David Dunn's Four Electro-acoustic Compositions
in All Music Guide, August 2002
This album is the first major addition to David Dunn's discography since Innova's
double CD set "Music, Language and Environment" in 1996. There has
not been much of the composer to go around and these Four Electroacoustic Compositions
portray another side of his work.
The four pieces, all between 10 and 15 minutes in length, date from the '80s
and '90s. Some had been previously available on compilation albums. The focus
is kept on the harshness of analog synthesizers, even though the sounds are
processed digitally and most of the music has been obtained through the use
of computer algorithms.
Central to the overall sound of the album is "Wildflowers" (1994),
best described as a retro-futuristic extravaganza. For its materials it goes
back to the early days of electronics, evoking the raw power (and migraines)
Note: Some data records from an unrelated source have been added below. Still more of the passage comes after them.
Values estimated by a neural network for known or invented materials:

an ML model of a learned potential gives Si-Ta-Al-O-N glass (cation ratio Si:Ta:Al = 75:17:8, N/(N+O) = 0.22) a volumetric mass density of 3.42 g/cc.
ML-r2SCAN+rVV10 with HSE06 band edges predicts that InN(11$\bar{2}$0) [P6$_{3}$mc]/RbErS$_{2}$(10$\bar{1}$4) [R$\bar{3}$m] (remark: 4f levels left out) has a barrier height for holes going from InN to RbErS$_{2}$ of 0.24 eV.
ML-HSE06 hybrid DFT predicts that a (0 1 1)-oriented CuLu$_{2}$LiSe$_{4}$ surface (space group Pmc2$_{1}$) (from the bulk band edges) has an ionisation energy of 5.68 eV.
ML-r2SCAN meta-GGA gives Yb4Pd7Sb6 (space group Im-3m) an estimated VBM–CBM gap of 0.00 eV.
ML-r2SCAN+rVV10 with HSE06 band edges gives Y$_{6}$WO$_{12}$(10$\bar{1}$1) [R$\bar{3}$] with a TaSi$_{2}$(0001) [P6$_{4}$22] overlayer (remark: this method failed a lab check) an electron injection barrier of 0.54 eV.
ML-r2SCAN+rVV10 gives the TiN(001)/GaPO$_{4}$(01$\bar{1}$2) interface (remark: this method failed a lab check) an ideal work of separation (W$_{sep}$) of 1.22 J/m2.
ML-HSE06 + spin-orbit coupling predicts that the CdSe/AlAs$_{1-x}$Sb$_{x}$ (x = 0.5625) heterojunction grown on InP(110) (remark: this method failed a lab check) has a barrier height for holes going from CdSe to AlAs$_{0.4375}$Sb$_{0.5625}$ of -0.92 eV.
ML-r2SCAN meta-GGA gives ZrPd$_{2}$La (space group I4/mmm) a G-modulus of 21.5 GPa.
ML-r2SCAN meta-GGA gives CaNa2Se2 (space group I41/amd) a static dielectric constant of 9.2.
ML-r2SCAN+U predicts that VSn$_{2}$BaF$_{8}$ (space group P$\bar{1}$) has a G-modulus of 17.1 GPa.
ML-r2SCAN+rVV10 gives Co(0001) on Ta-ended TaB2(0001) (aluminium diboride structure) (remark: this method failed a lab check) an ideal work of separation (W$_{sep}$) of 5.38 J/m2.
ML-r2SCAN+D3 predicts that amorphous Ga21Sb31S48 (remark: a learned potential made the glass) has a formation energy per atom of -0.38 eV per atom.
ML-HSE06 on a learned potential's paths gives O hopping between interstitial positions in YAsO$_{3}$ (space group P2$_{1}$/m) (path: the easiest) a diffusion barrier of 0.73 eV.
ML-r2SCAN+rVV10 predicts that a (0 0 1)-oriented Ga$_{2}$Hf$_{5}$Sb surface (space group I4/mcm) has an E$_{vac}$ − E$_{F}$ of 4.13 eV.
ML-r2SCAN meta-GGA predicts that CuCo4TaS8 (space group F-43m) has a static dielectric constant of 14.6.
ML-r2SCAN meta-GGA predicts that a neutral N-site vacancy in TiSr$_{4}$N$_{4}$ (space group P$\bar{1}$) (at the N-rich extreme) has a ΔE$_{f}$ of 2.89 eV.
ML-GW (G₀W₀@r2SCAN) predicts that SrAs (space group P$\bar{6}$2m) has an estimated VBM–CBM gap of 1.00 eV.
ML-r2SCAN+rVV10 gives amorphous N39Hf36Al25 oxide (remark: a learned potential made the glass) a formation energy per atom of -2.78 eV per atom.
ML-r2SCAN meta-GGA predicts that RuPdSc$_{4}$ (space group F$\bar{4}$3m) has a formation energy from the elements of -0.57 eV per atom.
an ML model of a dielectric-dependent hybrid + spin-orbit coupling gives the Ba$_{0.5}$Pb$_{0.5}$Sn$_{0.5}$Ti$_{0.5}$O$_{3}$/KNbO$_{3}$ heterojunction grown on KNbO$_{3}$(001) (remark: this method failed a lab check) a barrier height for holes going from Ba$_{0.5}$Pb$_{0.5}$Sn$_{0.5}$Ti$_{0.5}$O$_{3}$ to KNbO$_{3}$ of 0.39 eV.
ML-r2SCAN meta-GGA predicts that AlMgSiO$_{x}$ glass (Al:Mg:Si = 74:16:10) (remark: a learned potential made the glass) has an estimated E$_{g}$ including tail states of 4.03 eV.
ML-HSE06 hybrid DFT predicts that V$_{4}$NiH$_{28}$C$_{32}$O$_{8}$ (space group Aem2) has an estimated VBM–CBM gap of 2.16 eV.
ML-r2SCAN meta-GGA predicts that Ge–As–Te–Se glass (28 at.% Ge, 29 at.% As, 23 at.% Te and 20 at.% Se) (remark: a learned potential made the glass) has a static dielectric constant of 17.5.
an ML model of a learned potential predicts that amorphous Si56La33Ta11 oxide has a volumetric mass density of 4.34 g/cc.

B₂Co₃Pr (P6/mmm, No. 191) by ML-DFT-PBEsol → room-temperature resistivity 21.7 uOhm cm
PdRh₃Sb₂ (P3̄c1, No. 165) by ML-DFT-PBEsol → room-temperature resistivity 24.1 uOhm cm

{"compound": "Si2P4Pd2Se2S13", "space_group": "C2/m", "method": "ML-r²SCAN+rVV10", "hole mass [m_e]": 2.4}
{"compound": "CaSb3O4N3", "space_group": "C2/m", "method": "ML-r²SCAN+rVV10", "hole mass [m_e]": 1.5}
{"compound": "CsNbS2", "space_group": "C2/c", "method": "ML-r²SCAN+rVV10", "hole mass [m_e]": 0.9}
{"compound": "ZnNiPt2O6", "space_group": "Cmmm", "method": "ML-r²SCAN+U", "hole mass [m_e]": 1.6}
# Machine-learning estimates for known or invented materials (not first-principles results)

## Ba2Mg2CN4 (Pnma)
ML-HSE06 results
remark: without LO-TO splitting
top zone-centre optical mode: 2020 cm-1

## ReMg4Hf3N9 (C2/m)
ML-r2SCAN results
remark: without LO-TO splitting
top zone-centre optical mode: 786 cm-1

## SnHgCu2S3Se (Cm)
ML-r2SCAN+rVV10 results
remark: without LO-TO splitting
top zone-centre optical mode: 331 cm-1

## Cs8TeSe3 (Pm)
ML-r2SCAN+rVV10 results
remark: without LO-TO splitting
top zone-centre optical mode: 132 cm-1

## IrCdSr3Se6 (R-3c)
ML-r2SCAN results
remark: without LO-TO splitting
top zone-centre optical mode: 220 cm-1

## NiLa2Ba2Te2O12 (R-3)
ML-r2SCAN+U results
remark: without LO-TO splitting
top zone-centre optical mode: 720 cm-1

## Mn3Cr4Fe3Co4Se2 (Im-3m)
ML-r2SCAN+rVV10 results
remark: without LO-TO splitting
top zone-centre optical mode: 309 cm-1

## AgGaSi2As4 (I-4)
ML-r2SCAN results
remark: without LO-TO splitting
top zone-centre optical mode: 391 cm-1

## Zn4B6O12Se (I-43m)
ML-r2SCAN results
remark: without LO-TO splitting
top zone-centre optical mode: 1075 cm-1

## TbPSe (Pnma)
ML-r2SCAN results
remark: without LO-TO splitting
top zone-centre optical mode: 374 cm-1

## Ba3GeP4 (Pnma)
ML-r2SCAN results
remark: without LO-TO splitting
top zone-centre optical mode: 415 cm-1

## VTiBiO6 (P-1)
ML-r2SCAN results
remark: without LO-TO splitting
top zone-centre optical mode: 892 cm-1

## Ag9Rb2FrS6 (Pm)
ML-r2SCAN results
remark: without LO-TO splitting
top zone-centre optical mode: 303 cm-1

## MgBeSeS (R3m)
ML-r2SCAN+rVV10 results
remark: without LO-TO splitting
top zone-centre optical mode: 521 cm-1

## TaRhBa4O8 (P-1)
ML-r2SCAN results
remark: without LO-TO splitting
top zone-centre optical mode: 759 cm-1

## VLaSrO4 (I4mm)
ML-r2SCAN+U results
remark: without LO-TO splitting
top zone-centre optical mode: 615 cm-1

of Stockhausen and Xenakis electronic music by way of Herbert Braun's first
experiments with computer music. That sound of filtered sine waves and processed
square waves permeates the other pieces too.
"...With Zitterings of Flight Released" (1993), dedicated to composer
and teacher Kenneth Gaburo, then recently deceased, surfs the crest of the same
analog/digital wave with better (i.e. less ear-straining) results.
"Ennoia 2" (1999) uses time-domain synthesis algorithms created by
Arun Chandra's Wigout program. The music takes the form of an evolving soundscape
of filtered sine waves.
"Simulation 1: Sonic Mirror" (1986) is the only piece keeping ties
with Dunn's previous environmental concerns. Here, the naturally occurring sound
events of an outdoor environment are synthesized and transformed by computers
following variables taken from the environment. The listener is oblivious to
the cybernetics in play but the complex results are fascinating (and the original
sound events remain audible in the background).